Serialization of Unions uses wrong type tag

jlacomis opened this issue · 0 comments

I received an email confused about the Void type in data that looked like a Union. It turns out there is a subtle bug in the serialization code here:

DIRTY/binary/dire_types.py

Lines 918 to 924 in f1f24f4

def _to_json(self) -> t.Dict[str, t.Any]:
return {
"T": 8,
"n": self.name,
"m": [m._to_json() for m in self.members],
"p": self.padding,
}

This caused Unions to be serialized with the Void meta-tag.
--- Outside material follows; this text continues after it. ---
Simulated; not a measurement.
{"formula": "Ba4PtO6", "space_group": "R-3c", "property": "effective masses", "method": {"name": "r²SCAN without spin–orbit coupling or phonons, as the bare bands' conductivity masses, averaged over each edge's carriers at 300 K", "program": "The DFT code and BoltzTraP2 26.3.1", "known_error": "We have no test on the edges of a gap that may lie between d levels, whose masses depend strongly on the functional."}, "notes": ["A carrier's mass is the harmonic mean over directions.", "The distance to the next band is the least at one k-point, among the states within 0.1 eV of the edge.", "Spin–orbit coupling on its heavy atoms can change the masses markedly.", "Coordinates of k are in the reciprocal axes of the conventional cell.", "The remaining notes are on the crystal's structure and ground state.", "In our tests on compounds of Rh, Ir, Pd, Pt or Au with oxygen or a halogen, the gap in r²SCAN was typically 30 to 50% narrower than HSE06's, which may itself be too wide."], "values": {"electron_mass_mₑ": 2.2, "electron_masses_by_direction_mₑ": {"in the ab plane": 3.7, "along c": 1.2}, "electron_density_of_states_mass_mₑ": 9.0, "effective_density_of_conduction_states_at_300_K_per_cm3": 6.7e+20, "conduction_bottom_at": "near k = (0.32, 0.32, 0)", "distance_to_the_next_conduction_band_eV": 0.0, "hole_mass_mₑ": 1.6, "hole_masses_by_direction_mₑ": {"in the ab plane": 1.8, "along c": 1.3}, "hole_density_of_states_mass_mₑ": 1.5, "effective_density_of_valence_states_at_300_K_per_cm3": 4.7e+19, "valence_top_at": "Γ", "distance_to_the_next_valence_band_eV": 0.15}, "structure": {"cell": {"a": 10.244, "c": 12.706}, "sites": [["Ba", "6a", 0, 0, 0.25], ["Ba", "18e", 0.3689, 0, 0.25], ["Pt", "6b", 0, 0, 0], ["O", "36f", 0.0217, 0.1769, 0.4057]], "relaxed_in": "r²SCAN", "starting_structure": "a measured one from the Crystallography Open Database"}, "ground_state": {"method": "r²SCAN", "program": "dft", "energy_above_hull_meV_per_atom": 0, "magnetic_order": "none"}, "run_times": {"this_property": ["r²SCAN single point with band energies, 6 runs (22 atoms, 32 k-points): from 9 s (bands at 23 k-points) to 35 s (bands at 320 k-points) on 16 vCPUs (AMD EPYC), summing to 2.1 min.", "r²SCAN single point with band energies (22 atoms, 32 k-points, bands at 1 k-point): 9 s on 4 vCPUs (AMD EPYC).", "BoltzTraP2, band interpolation and Boltzmann transport (22 atoms, 11 bands, 479 irreducible k-points): 12 s on 4 vCPUs (AMD EPYC).", "Together these used 34 vCPU-minutes."]}}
0.8764], ["N", 0.1937, 0.2166, 0.7044], ["Al", 0.3361, 0.8245, 0.9017], ["N", 0.4302, 0.5157, 0.7064], ["Al", 0.6384, 0.4682, 0.8272], ["Al", 0.4909, 0.6438, 0.907], ["Al", 0.8248, 0.8131, 0.9437], ["O", 0.4971, 0.6896, 0.8669], ["O", 0.8349, 0.2004, 0.7594], ["O", 0.6725, 0.679, 0.9141], ["Al", 0.106, 0.0395, 0.725], ["O", 0.256, 0.5456, 0.8156], ["O", 0.9817, 0.4974, 0.6529], ["O", 0.4287, 0.659, 0.7663], ["Al", 0.579, 0.1361, 0.815], ["N", 0.9987, 0.514, 0.9602], ["O", 0.3073, 0.6276, 0.9637], ["Y", 0.1839, 0.5106, 0.8678], ["O", 0.9796, 0.9835, 0.7547], ["N", 0.504, 0.4769, 0.8026], ["O", 0.3292, 0.6704, 0.6528], ["Al", 0.1601, 0.0037, 0.6685], ["O", 0.6734, 0.3447, 0.6533], ["O", 0.1319, 0.1403, 0.9153], ["N", 0.6225, 0.8252, 0.8165], ["O", 0.2788, 0.7665, 0.8613], ["O", 0.008, 0.0038, 0.6498], ["N", 0.8103, 0.6532, 0.9636], ["Al", 0.8749, 0.3133, 0.8496], ["Al", 0.3364, 0.1809, 0.8295], ["Al", 0.0089, 0.7095, 0.68], ["O", 0.3028, 0.9649, 0.9153], ["Al", 0.7994, 0.004, 0.8209], ["O", 0.8133, 0.5202, 0.9154], ["Al", 0.1442, 0.9763, 0.9342], ["Al", 0.3797, 0.1379, 0.7632], ["Al", 0.7102, 0.252, 0.7471], ["Al", 0.8632, 0.8787, 0.6789], ["Al", 0.5717, 0.2555, 0.8796]]}, "definitions": "The barrier for holes is the channel's valence edge less the insulator's, and that for electrons is the insulator's conduction edge less the channel's. By our own rule, the glass's valence edge passes over one filled level for every 20 anions, which in oxides usually puts it 0.2 to 0.7 eV under the highest, and with nitrogen can put it further. Its conduction edge passes over up to as many empty levels that are spread over fewer than ten atoms.", "run_times": ["r²SCAN and HSE06 on the channel's crystal (8 atoms): 8 s on 16 vCPUs (Intel Xeon).", "melt, quench and vibrations of the glass with PET-MAD, 6 runs (129 atoms): 2,874 to 3,002 s each on 4 vCPUs (AMD EPYC).", "r²SCAN relaxation of the glass in the DFT code, 6 runs (129 atoms): 122 to 283 s each on 16 vCPUs (AMD EPYC).", "levels of the glass in the DFT code, once with HSE06 and twice with dielectric-dependent PBE0, 6 runs (129 atoms): 175 to 355 s each on 16 vCPUs (AMD EPYC).", "melt and quench of the insulator on the channel with PET-MAD, 10 runs (296 atoms): 1,371 to 2,612 s each on 16 vCPUs (AMD EPYC).", "r²SCAN relaxation of the stack in the DFT code, 10 runs (392 atoms): 145 to 282 s each on 16 vCPUs (AMD EPYC)."]}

During deserialization, these are treated as Void types:

DIRTY/binary/dire_types.py

Lines 1041 to 1065 in f1f24f4

@staticmethod
def read_metadata(d: t.Dict[str, t.Any]) -> "TypeLibCodec.CodecTypes":
classes: t.Dict[
t.Union[int, str],
t.Union[
t.Type["TypeLib"],
t.Type["TypeLib.EntryList"],
t.Type["TypeInfo"],
t.Type["UDT.Member"],
],
] = {
"E": TypeLib.EntryList,
0: TypeLib,
1: TypeInfo,
2: Array,
3: Pointer,
4: UDT.Field,
5: UDT.Padding,
6: Struct,
7: Union,
8: Void,
9: FunctionPointer,
10: Disappear,
}
return classes[d["T"]]._from_json(d)

The serialization bug is simple enough to fix, but this means that the current dataset has this specific bug. I will fix the current dataset, but if you've already downloaded the current one and/or don't want to wait, you'll have to modify the read_metadata method to condition on d having other fields, for example by replacing line 1065 in dire_types.py with this (untested) code:

if d["T"] == 8:
    if "m" in d:
        return Union._from_json(d)
    return Void._from_json(d)
return classes[d["T"]]._from_json(d)